You'll see PIDs and their syscall counts updated every second. This is a basic
metric collection example!

Next, let's see how eBPF compares with with
[OpenTelemetry](https://betterstack.com/community/guides/observability/what-is-opentelemetry/).

## Comparing eBPF with OpenTelemetry

| Aspect                     | OpenTelemetry                                 | eBPF                                     |
| -------------------------- | --------------------------------------------- | ---------------------------------------- |
| **Stack implementation**   | User space       | Kernel space   |
| **Performance impact**     | Higher overhead, but rich application context | Minimal overhead, highly efficient       |
| **Framework structure**    | APIs, SDKs, and collection mechanisms         | Unified framework within Linux kernel    |
| **Platform availability**  | Supports all major OS                         | Linux only (Windows support in progress) |
| **Practical implications** | Best for application telemetry                | Best for system-level insights           |

Understanding the fundamental differences between OpenTelemetry and eBPF is
crucial for implementing effective observability solutions. While both
technologies aim to enhance system visibility, they operate in distinct ways and
serve different purposes.

Let's look at the main differences below:

### 1. Stack implementation

OpenTelemetry integrates directly with applications in the user space, providing
granular application-level insights. In contrast, eBPF operates at the kernel
level, offering deep system-level visibility without requiring application
modifications.

### 2. Performance impact

eBPF's kernel-level operation enables highly efficient data collection with
minimal overhead. OpenTelemetry, operating primarily in user space, may
introduce slightly more overhead but provides richer application context.

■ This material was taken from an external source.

"cartesian_positions_angstrom": [[0.685, 7.79, -17.924], [-3.553, 8.615, -17.266], [-7.789, 4.805, -17.025], [-4.402, 5.546, -17.139], [1.236, 4.004, -16.735], [-0.858, 10.396, -16.81], [-1.956, 2.867, -17.183], [-1.328, 5.737, -16.848], [2.694, 6.585, -16.368], [-1.537, 8.051, -15.056], [-6.002, 4.729, -14.602], [1.736, 3.505, -14.062], [3.586, 8.033, -13.188], [-3.56, 4.068, -13.174], [0.685, 8.042, -13.24], [-3.731, 8.001, -13.147], [-0.634, 3.955, -12.861], [-4.01, 10.019, -11.36], [-3.966, 2.015, -11.384], [0.023, 6.083, -11.345], [-3.939, 6.028, -11.276], [-0.046, 1.94, -11.186], [-1.976, 10.05, -9.975], [2.013, 5.96, -9.92], [-5.985, 6.023, -9.903], [-1.951, 6.076, -9.866], [-2.059, 1.993, -9.835], [-5.994, 4.003, -8.508], [-1.98, 8.077, -8.487], [1.991, 7.973, -8.479], [-1.995, 4.038, -8.479], [-5.996, 8.008, -8.476], [4.014, 8.011, -7.095], [-4.002, 4.021, -7.075], [0.003, 4.002, -7.069], [-3.986, 8.03, -7.074], [0.009, 8.016, -7.055], [0.005, 10.029, -5.66], [-4.006, 6.023, -5.664], [-4.004, 10.027, -5.661], [0.003, 1.995, -5.668], [-0.001, 6.007, -5.656], [2.004, 6.011, -4.25], [-2.004, 2.004, -4.25], [-2.004, 6.011, -4.25], [-2.004, 10.018, -4.25], [-6.011, 6.011, -4.25], [2.004, 8.014, -2.834], [-2.004, 4.007, -2.834], [-2.004, 8.014, -2.834], [-6.011, 4.007, -2.834], [-6.011, 8.014, -2.834], [-4.007, 8.014, -1.417], [0.0, 0.0, -1.417], [0.0, 4.007, -1.417], [0.0, 8.014, -1.417], [-4.007, 4.007, -1.417], [-4.007, 10.018, 0.0], [0.0, 2.004, 0.0], [0.0, 6.011, 0.0], [0.0, 10.018, 0.0], [-4.007, 6.011, 0.0], [-2.004, 6.011, 1.417], [-2.004, 10.018, 1.417], [-6.011, 6.011, 1.417], [2.004, 6.011, 1.417], [-2.004, 2.004, 1.417], [-2.004, 8.014, 2.834], [-6.011, 4.007, 2.834], [-6.011, 8.014, 2.834], [2.004, 8.014, 2.834], [-2.004, 4.007, 2.834], [0.0, 4.007, 4.25], [0.0, 8.014, 4.25], [-4.007, 4.007, 4.25], [-4.007, 8.014, 4.25], [0.0, 0.0, 4.25], [-0.025, 6.01, 5.659], [-0.031, 10.022, 5.661], [-4.027, 6.01, 5.665], [-4.034, 10.021, 5.664], [-0.025, 2.003, 5.661], [1.97, 6.011, 7.075], [-6.038, 5.999, 7.073], [-2.036, 2.015, 7.071], [-2.036, 10.035, 7.081], [-2.025, 6.009, 7.082], [-6.041, 8.007, 8.484], [1.915, 8.019, 8.475], [-2.02, 4.007, 8.491], [-2.055, 8.025, 8.485], [-6.063, 4.015, 8.507], [0.0, 3.991, 9.919], [3.904, 8.024, 9.875], [-4.053, 7.994, 9.906], [-4.031, 4.023, 9.898], [-0.08, 8.043, 9.926], [-0.13, 6.014, 11.299], [-0.117, 1.98, 11.321], [-4.09, 10.021, 11.286], [-3.991, 6.009, 11.333], [-4.06, 2.042, 11.339], [1.878, 6.273, 13.046], [-6.045, 5.4, 12.976], [-2.082, 2.536, 13.246], [-2.048, 5.513, 13.301], [-2.103, 10.409, 13.135], [1.543, 3.811, 14.211], [1.978, 8.255, 15.142], [-1.954, 8.025, 14.878], [-4.955, 4.928, 16.018], [-2.042, 4.202, 16.89], [0.07, 2.196, 16.279], [-3.418, 10.94, 16.151], [-0.317, 9.917, 16.609], [-4.584, 8.094, 16.208], [0.005, 6.462, 16.665], [-3.836, 3.197, 19.397], [-1.124, 7.734, 19.232], [-0.726, 4.038, 19.778], [-6.806, 5.495, 18.986], [-2.911, 10.373, 19.152], [-3.829, 6.336, 18.644], [2.06, 8.527, 18.599], [2.025, 5.197, 18.634], [0.76, 9.29, 21.688], [-0.222, 6.209, 21.864], [-0.222, 1.737, 21.83], [-5.877, 3.732, 21.936], [-2.483, 8.613, 21.898], [-3.193, 5.421, 21.566], [2.894, 6.714, 21.421], [-5.482, 7.55, 21.192]]}}], "notes_on_the_results": {"notes": ["in cells 1, 2, 3 and 4 the two interfaces together are rich in the semiconductor's anions, as the search could choose among a face's endings and add atoms; a real contact with fewer to draw on could have another barrier", "in 2 of its 4 cells the two crystals have mixed, so the interface isn't abrupt: the barrier there is that of the mixed layer found, and not of the contact's own crystal and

### 3. Framework structure

OpenTelemetry provides a comprehensive ecosystem of tools, including APIs, SDKs,
and collection mechanisms. eBPF, by comparison, is a unified framework embedded
within the Linux kernel, offering streamlined functionality.

### 4. Platform availability

While OpenTelemetry supports all major operating systems, eBPF currently
operates exclusively on Linux. However, ongoing development efforts, including
Microsoft's Windows port, may expand its availability in the future.

### 5. Practical implications

When designing observability solutions, organizations often find value in
combining both approaches: using OpenTelemetry for detailed application
telemetry and eBPF for efficient system-level insights. This complementary
strategy provides comprehensive visibility across the entire technology stack.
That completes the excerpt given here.